Yesterday, the torture condundrum was spelled out in vivid detail: Spain's Attorney General said prosecutors are recommending against opening an investigation into whether the top-level "Bush Six" sanctioned torture because they were not present when the alleged torture took place. Meanwhile, President Barack Obama said that the CIA officials carrying out torture policies crafted and approved by the Justice Department will not be prosecuted.
Crystal eyes note the absurdity: Absolved because you were ordered to torture by those who are absolved because they were not there.
A brilliant piece of twisted dark logic that renders justice not only blind but impotent.
An entire class of CIA operatives get blanket immunity while people like myself, Thomas Tamm and others who exposed Bush illegality were criminally investigated and are still suffering the fallout.
No one is accountable. Everyone's hands are still dirty.
While I applaud President Obama for releasing the secret OLC memos, which is a huge victory for transparency, I don't agree that no one should be prosecuted for inflicting:
* cramped, dark confinement (plus insects)- no more than 18 hours/day
* "the waterboard" [their scare quotes, not mine]- no more than 2 hours/session
* walling [slamning a prisoner against a wall]- no more than 20-30 times consecutively
* extended sleep deprivation - no more than 11 days
Reading Spain and America's torture stances together, we can't prosecute the top officials who devised and blessed torture because they "weren't there," nor can we prosecute the CIA officials who carried it out because they were just following orders.
Candido Conde-Pumpido, Spain's Attorney General, said:
If one is dealing with a crime of mistreatment of prisoners of war, the complaint should go against those who physically carried it out.
(Spain has obviously not adopted the legal concept of vicarious liability, which imputes legal responsibility for acts of another.)
Meanwhile, President Obama issued a statement on the release of torture memos by the Justice Department's Office of Legal Counsel (OLC), assuring
those who carried out their duties relying in good faith upon legal advice from the Department of Justice will not be subject to prosecution.
You can read Obama's statement in full here: http://www.nytimes.com/.... (President Obama appears to endorse the much-discredited "Nuremberg defense," popular with Nazi defendants, that they were "just following orders" and are therefore not responsible for their crimes.)
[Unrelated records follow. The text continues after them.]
Simulation summary

With r2SCAN meta-GGA, we obtain for CeSiO4 in I41/amd a rms displacement along one axis at 0 K (Ce) of 0.030 Å, a rms displacement along one axis at 0 K (Si) of 0.040 Å and a rms displacement along one axis at 0 K (O) of 0.058 Å.
Calculations on Pt4SeS3 in P-4m2 with r2SCAN meta-GGA yield a band edge's slope at 300 K (conduction edge at a fixed lattice) of -0.15 meV/K, a band edge's zero point shift (conduction edge at a fixed lattice) of -18 meV and a band edge's shift at 300 K (conduction edge at a fixed lattice) of -51 meV.
Calculations on Br₇Nb₃Se in P3m1 with r2SCAN+rVV10 yield a highest phonon frequency of 334 cm-1, a highest longitudinal phonon frequency at gamma of 333 cm-1, a mean phonon frequency of 159 cm-1, a Debye temperature of the mean phonon frequency of 304 K, a widest phonon gap of 31 cm-1 and a zero point energy of 29.5 meV/atom.
Calculations on NaEr(SO4)2 in P21/m with r2SCAN meta-GGA yield a mean phonon frequency (Na) of 166 cm-1, a mean phonon frequency (Er) of 132 cm-1, a mean phonon frequency (S) of 696 cm-1 and a mean phonon frequency (O) of 516 cm-1.
With r2SCAN meta-GGA, we obtain for BiO₆SrTe in P3̄1c (remark: has imaginary modes; without LO-TO splitting) a top optical phonon of 665 cm-1.
With r2SCAN + SOC, we obtain for electrons in LiGaS2 in Pna21 a highest power factor over relaxation time (300 K) of 21 ×10¹⁰ W/(m K² s), a highest power factor over relaxation time (600 K) of 39 ×10¹⁰ W/(m K² s) and a highest power factor over relaxation time (900 K) of 54 ×10¹⁰ W/(m K² s).
With r2SCAN and r2SCAN+rVV10, we obtain for HfP₂Se₆ in R3 (remark: signs depend on the cell's orientation) an electrons' part of the Pockels coefficient (r22) of 0.51 pm/V, an electrons' part of the Pockels coefficient (r33) of -0.43 pm/V, an electrons' part of the Pockels coefficient (r41) of 0.00 pm/V, an electrons' part of the Pockels coefficient (r11) of -0.05 pm/V, an electrons' part of the Pockels coefficient (r51) of 0.06 pm/V and an electrons' part of the Pockels coefficient (r13) of 0.04 pm/V.
Calculations on double perovskite Ba₂CoO₆Re with r2SCAN+U (remark: without LO-TO splitting) yield a top optical phonon of 767 cm-1.
Calculations on conduction electrons in Nb₂FePdSn₂ intermetallic in I4̄2d with r2SCAN + SOC (remark: The undoped crystal's own electrons and holes change the coefficient by 10 μV/K or more up to 10¹⁸ per cm³ at 600 K and up to 10¹⁹ at 900 K, and the second set's often at heavier doping and lower temperature too. Those values hang on the gap, and on giving electrons and holes the same relaxation time. HSE06 gives these bands a gap of 0.81 eV) yield a Seebeck coefficient at 900 K (doping 1e+18 per cm³) of -110 μV/K, a Seebeck coefficient at 900 K (doping 1e+19 per cm³) of -263 μV/K, a Seebeck coefficient at 900 K (doping 1e+20 per cm³) of -331 μV/K and a Seebeck coefficient at 900 K (doping 1e+21 per cm³) of -156 μV/K.
Calculations on ordered CuIn₀.₅Al₀.₅Se₁.₅S₀.₅ in P1 with r2SCAN meta-GGA yield an energy above hull of 24 meV/atom, a cohesive energy of 3.73 eV/atom and a density of 5.04 g/cm³.
Calculations on the yttrium manganese oxide YMn₂O₅ in Pbam with r2SCAN+U yield a mean phonon frequency (Y) of 184 cm-1, a mean phonon frequency (Mn) of 323 cm-1 and a mean phonon frequency (O) of 462 cm-1.
Calculations on TeSeF in P-1 (at 300 K) with r2SCAN+rVV10 yield a frequency below which heat is carried (50%) of 51 cm-1 and a frequency below which heat is carried (90%) of 134 cm-1.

{"formula": "Au4Zn2Sn3", "sg": "C2/m", "xc": "r2SCAN meta-GGA", "states at the Fermi level [per eV per atom]": 0.33}
{"formula": "Y4CoRh3", "sg": "P4/mmm", "xc": "r2SCAN meta-GGA", "states at the Fermi level [per eV per atom]": 0.36}
{"formula": "TiV6W", "sg": "Amm2", "xc": "r2SCAN meta-GGA", "states at the Fermi level [per eV per atom]": 1.21}
{"formula": "La4AuGeN", "sg": "Cmcm", "xc": "r2SCAN meta-GGA", "states at the Fermi level [per eV per atom]": 0.16}
{"formula": "PrMo2Si2C", "sg": "P4/mmm", "xc": "r2SCAN meta-GGA", "states at the Fermi level [per eV per atom]": 0.46}
{"formula": "In5I5Br", "sg": "C2/m", "xc": "r²SCAN+rVV10", "states at the Fermi level [per eV per atom]": 0.26}
{"formula": "NiPtCuGa", "sg": "F-43m", "xc": "r2SCAN meta-GGA", "states at the Fermi level [per eV per atom]": 0.52}
{"formula": "Zr2Ru5B4", "sg": "Pbam", "xc": "r2SCAN meta-GGA", "states at the Fermi level [per eV per atom]": 0.36}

In theory, torture is unequivocally and absolutely forbidden by the law of civilized nations, which used to include the United States. No other practice except slavery is so universally and unanimously condemned in law and human convention. But in practice, it is painstakingly prescribed, carried out, condoned and excused.
"The day we stop condemning torture--although we tortured--is the day we stop being human beings." Those are the words not of our world leaders, but of an Argentinian torturer in Argentina's Dirty War.
By immunizing those who carried out torture, and refusing to investigate, much less prosecute, those who devised and authorized this conduct of the lowest moral order, we have lost our soul.